▸ **To do**
Transcribe only what runs from the line including "HSEsol | 1.574 |" through the last line of the entries, exactly as it appears.

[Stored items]
◆ ◆ ◆

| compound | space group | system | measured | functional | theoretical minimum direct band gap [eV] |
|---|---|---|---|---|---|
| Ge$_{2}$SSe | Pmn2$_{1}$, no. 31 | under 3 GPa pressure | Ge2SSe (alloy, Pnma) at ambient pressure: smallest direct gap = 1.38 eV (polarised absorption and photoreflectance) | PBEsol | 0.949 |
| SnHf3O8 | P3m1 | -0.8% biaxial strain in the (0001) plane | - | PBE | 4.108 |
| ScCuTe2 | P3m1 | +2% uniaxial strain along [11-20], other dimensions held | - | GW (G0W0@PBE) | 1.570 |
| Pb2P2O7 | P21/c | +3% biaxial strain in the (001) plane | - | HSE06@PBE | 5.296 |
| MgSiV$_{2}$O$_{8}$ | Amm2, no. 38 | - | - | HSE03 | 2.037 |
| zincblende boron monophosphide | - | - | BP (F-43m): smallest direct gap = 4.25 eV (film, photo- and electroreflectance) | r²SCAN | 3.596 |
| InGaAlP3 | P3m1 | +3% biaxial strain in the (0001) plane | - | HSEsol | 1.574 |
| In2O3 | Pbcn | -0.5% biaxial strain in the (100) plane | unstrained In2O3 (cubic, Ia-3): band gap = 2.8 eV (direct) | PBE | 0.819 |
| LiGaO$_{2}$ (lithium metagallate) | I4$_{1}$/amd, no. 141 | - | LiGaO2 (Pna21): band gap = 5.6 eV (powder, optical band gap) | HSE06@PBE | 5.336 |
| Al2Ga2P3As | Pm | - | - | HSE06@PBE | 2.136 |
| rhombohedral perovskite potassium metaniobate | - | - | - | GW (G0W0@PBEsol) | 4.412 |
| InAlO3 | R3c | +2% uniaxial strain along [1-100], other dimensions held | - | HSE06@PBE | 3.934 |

◆ ◆ ◆

▸ **Response to this exercise**
| InGaAlP3 | P3m1 | +3% biaxial strain in the (0001) plane | - | HSEsol | 1.574 |
| In2O3 | Pbcn | -0.5% biaxial strain in the (100) plane | unstrained In2O3 (cubic, Ia-3): band gap = 2.8 eV (direct) | PBE | 0.819 |
| LiGaO$_{2}$ (lithium metagallate) | I4$_{1}$/amd, no. 141 | - | LiGaO2 (Pna21): band gap = 5.6 eV (powder, optical band gap) | HSE06@PBE | 5.336 |
| Al2Ga2P3As | Pm | - | - | HSE06@PBE | 2.136 |
| rhombohedral perovskite potassium metaniobate | - | - | - | GW (G0W0@PBEsol) | 4.412 |
| InAlO3 | R3c | +2% uniaxial strain along [1-100], other dimensions held | - | HSE06@PBE | 3.934 |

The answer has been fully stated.